Interview: Little Dragon

Alyssa Vongapai talks to Little Dragon about collaborations, the meaning of life, and taking techno to a desert island

Swedish group Little Dragon are definitely not one of those one-hit wonder synth-pop bands. They’ve come back with Nabuma Rubberband, nearly three years since their breakthrough album Ritual Union. Not only do they possess the Swedish style, they have upped their ante with their new album by being more musically experimental and magical. It consists of rigid electronic beats, melted R&B and is anchored with addictive sweet vocals. Their band name came from their front woman’s nickname ‘Little Dragon’ because she had a little temper in her sometimes when recording.

I spoke to their humble and cool bassist, Fred, about their collaborations with big names such as SBTRKT, DJ Shadow and Gorillaz. Their collaboration with SBTRKT “was a happy coincidence.” He thinks “the outcome” is what makes a good collaboration and he feels that as a band they are continually collaborating with each other as individuals. I asked Fred if they could collaborate with anyone dead or alive, who it would be: “We might have said Jimi Hendrix previously, but I don’t know, it’s kind of tricky to collaborate, so maybe a producer, someone like Brian Eno, would be interesting.” Sweden tends to spout out great musicians, and Little Dragon are definitely counted amongst those. Fred explained that they are “still kind of underground in Sweden.”

There’s no doubt that Little Dragon are an integral part of the current dance culture, and they have been pushing its boundaries with an injection of slow burners. Fred has always had a passion for dance music; I asked him what kind of dance music he is into: “I am into dark techno. I like the current Berlin sound a lot… Neil Landstrumm… so many names—so hard to remember.”
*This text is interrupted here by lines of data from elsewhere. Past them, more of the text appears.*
* SrCoO6I (P312): HSE06 computed E_gap 4.40 eV
* trigonal Ga2ZnAu2 (P-3m1), same cell size and shape as Pt2ZnGa2: HSE12s computed E_gap 0.00 eV
* orthorhombic Si3Se4 (Pbam), uniaxial [010] strain of -1.6%: HSE06 computed E_gap 0.00 eV
* CaMg5Se6 (C2/m), at 8 GPa: HSE06 computed E_gap 3.23 eV
* orthorhombic AgZnCaBa (Amm2): HSE06 computed E_gap 0.00 eV
* monoclinic GaAgSe2O8 (C2/m), same cell size and shape as AgAlSe2O8: HSE06 computed E_gap 3.29 eV
* MgCdO2 (Pmmn): HSE06 computed E_gap 2.50 eV
* orthorhombic Ag2S3 (Fdd2): TM computed E_gap 0.00 eV
* Ta2WCN2 (Amm2): PBEsol computed E_gap 0.00 eV
* tetragonal CuSc2Mg2 (I4/mmm), uniaxial [100] strain of -0.5%: OFR2 computed E_gap 0.00 eV
* rhombohedral PtPdF6 (R-3): HSE06 (remark: doubtful: it relaxed to a cell whose proportions differ from the given one's by over 8%) computed E_gap 0.00 eV
* pyrite-type PtN2, ε_biax = +2.4% in the (001) plane, all other strains zero: HSE06 computed E_gap 1.83 eV
* trigonal AlGa2N3 (P3m1), uniaxial [0001] strain of +3%: LDA computed E_gap 2.11 eV [measured: AlGa2N3 (alloy, P63mc): band gap = 4.09 eV (film, photoluminescence peak)]
* cubic AuLi2Ge (F-43m): PBEsol computed E_gap 0.00 eV
* orthorhombic ordered Ge0.125Si0.875 (Amm2): HISS computed E_gap 1.34 eV
* tetragonal Ca3AsFBr2 (P4/mmm): HSE06 computed E_gap 2.61 eV
* orthorhombic Rh2TaB4 (Immm), uniaxial [001] strain of -0.75%: HISS computed E_gap 0.00 eV
* monoclinic Zn4SeS2Te (Cm): r2SCAN computed E_gap 1.22 eV
* trigonal Cu3Mg3S4Te2 (P3m1), at a pressure of 1 GPa: HSE06 computed E_gap 0.00 eV
* F (Fmmm), at 2 GPa: r2SCAN+D3(BJ) (remark: doubtful) computed E_gap 3.04 eV
* monoclinic BaAs2P (C2/m): PBEsol computed E_gap 0.18 eV
* tetragonal B2GaAl2N5 (I-4m2): r2SCAN computed E_gap 3.23 eV
* corundum-type In2S3: AM05 computed E_gap 0.39 eV [measured: In2S3 (I41/amd): band gap = 2.12 eV (powder, optical characterisation)]
* trigonal GaSbNP (P3m1), same cell size and shape as GaAlNP: HSE06 computed E_gap 0.00 eV
* tetragonal NiRh5 (P4/mmm), uniaxial [001] strain of +2%, laterally clamped: HSE06 computed E_gap 0.00 eV
* orthorhombic SiS2 (Ibam), at a pressure of 6 GPa: HSE06+D3(BJ) computed E_gap 3.26 eV
* tetragonal CoZrGe2 (P4/nmm): HSE06 computed E_gap 0.00 eV
* rhombohedral Sc3YC2 (R-3m): HSE06 computed E_gap 0.00 eV
* tetragonal HfO2 (P4_2/nmc), (100) plane strained biaxially by -1.2%: PBEsol computed E_gap 4.52 eV [measured: unstrained HfO2 (monoclinic, P21/c): band gap = 5.8 eV]
* tetragonal In3Hg2Na3Te8 (P-4): LDA computed E_gap 0.42 eV
* cubic CoFeWSi (F-43m): HSE06 computed E_gap 0.00 eV
* ZrNb2C2 (R-3m): HSE03 computed E_gap 0.00 eV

Nabuma Rubberband has been inspired by “Janet Jackson slow jams,” that front woman Yukimi Nagon used to listen to whilst wandering around Gothenburg in the winter. I discussed with Fred what they wanted their next album to sound like: “I want it to sound really banging.” I asked him if he wanted it to sound more techno: “We’ve been thinking about making an EP or something with more dancey stuff, but we’ve never really conceptualised stuff before so it’s hard to see what kind of stuff comes out, maybe it can be a ballad album.” I jokingly suggested maybe doing a half-techno and half-ballad album. He laughed and said: “Maybe an 8-hour techno song, and 30 minutes ballad.” I asked him if he had any inspiration already for the future album: “You tend to pick up small things from different artists, when you travel, you just want to listen to music you can relax to like Brian Eno or something like jazz music, a bit of Miles Davis, great artists like Nils Frahm and Max Richter.”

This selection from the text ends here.